Quoting from Intel's Optimization Manual (248966-042b september 2019):
Assembly/Compiler Coding Rule 11. (M impact, H generality) When executing code from the Decoded Icache, direct branches that are mostly taken should have all their instruction bytes in a 64B cache line and nearer the end of that cache line. Their targets should be at or near the beginning of a 64B cache line.
Assembly/Compiler Coding Rule 47. (H impact, M generality) Try to arrange data structures such that they permit sequential access. (*)
Assembly/Compiler Coding Rule 51. (H impact, L generality) Always put code and data on separate pages. Avoid self-modifying code wherever possible. If code is to be modified, try to do it all at once and make sure the code that performs the modifications and the code being modified are on separate 4-KByte pages or on separate aligned 1-KByte subpages.
(*) An earlier version of the same manual had:
Assembly/Compiler Coding Rule 45. (H impact, H generality) Align data on natural operand size address boundaries. ... A 64-byte or greater data structure or array should be aligned so that its base address is a multiple of 64.
The easy way to follow these rules would be to use the ALIGN 64
and ALIGN 4096
(or ALIGN 1024
) commands in the source text. However since MS-DOS only loads an application on a 16-byte aligned memory address, there's little chance that the above ALIGN
's will actually do the appropriate alignment as required for the optimal performance.
I wrote next program to make sure that any application will be loaded by DOS at the start of a 4-KByte memory page. Thereafter all possible ALIGN
's in the application will perform as expected, which is aligning to physical memory boundaries.

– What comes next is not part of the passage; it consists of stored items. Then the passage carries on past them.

a-Te0.59Ta0.41O2.21 by ML-r2SCAN+rVV10 (remark: a learned potential made the glass) => mass density 6.33 g/cc
LaIn0.5Y0.5O3/KNbO3 heterostructure on Sr0.5Pb0.5Sn0.5Ti0.5O3(001) by an ML model of a dielectric-dependent hybrid + SOC (remark: this method failed a lab check) => barrier height for electrons going from LaIn0.5Y0.5O3 to KNbO3 -3.40 eV
Na4CeY3S8 (space group R-3m) by ML-r²SCAN => CBM effective mass 0.75 m₀
Al2Te5 (space group C2/c, no. 15), (110) slab by ML-r2SCAN+rVV10 => specific surface energy 0.22 J m-2
Ti2RhSn2 (space group Im-3m) by ML-r²SCAN => E_form -0.37 eV per atom
Ag2Cs2HfS4 (space group C222, no. 21), (110) slab by ML-r2SCAN+rVV10 => specific surface energy 0.44 J m-2
Ni3Ti in contact with a-ZrO2, interfacial oxygen 4.5 nm⁻² by ML-r²SCAN (remark: a learned potential made the glass; this method failed a lab check) => effective work function of the metal on the dielectric 4.22 eV
Rb2Se2 (space group P-62m, no. 189), C atom occupying a Se lattice site (C(Se)) by ML-r2SCAN+rVV10 with HSE06 band edges (remark: further charges may be stable) => acceptor level (0/-) above Ev 2.00 eV
a-Se0.46In0.25Te0.21Ge0.08 by ML-r²SCAN (remark: a learned potential made the glass) => static dielectric constant 19.4
K/Ga2AsP (001) stack by ML-r²SCAN => γ_int -0.11 J m-2
F6Fr2LiTl (space group Fm-3m, no. 225), (110) slab by ML-r2SCAN+rVV10 => IP 7.77 eV
Ge2Lu6Mg8Ni (space group Pmm2, no. 25) by ML-r²SCAN => bulk modulus K 56 GPa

; ALIGN.COM (c) 2020 Sep Roland
; This tool creates a memory block in order to achieve that any subsequent
; program will be loaded by DOS at the desired physical memory alignment.
ORG 256
ALIGNMENT equ 4096 ; 16, 32, 64, ...
mov dx, (ALIGNMENT/16)-1
mov ax, cs
and ax, dx
jz NOP ; Alignment OK
sub dx, ax ; Filler paragraphs (MCB excluded)
jnz .b
.a: add dx, (ALIGNMENT/16)
.b: cmp dx, 6 ; (a)
jb .a
TSR:
mov es, [002Ch] ; (b)
mov ah, 49h ; DOS.ReleaseMemory
int 21h
mov ax, 3100h ; DOS.TerminateAndStayResident
int 21h
NOP:
ret
END
(a) DOS (version 6.20) refuses a TSR with fewer than 6 paragraphs. Important PSP data.
(b) Releasing the environment is necessary to avoid that allocating a new environment for the next task messes up the established alignment. And of course the left behind paragraphs are just (unused) data - not code that could be needing an environment string.
Are there any IDE's, shells, or DOS clones in existence that do this kind of base alignment before loading the program to run?
When the programstart is merely 16-byte aligned, what are alternative ways to make code- and data alignment right vis-à-vis the CPU?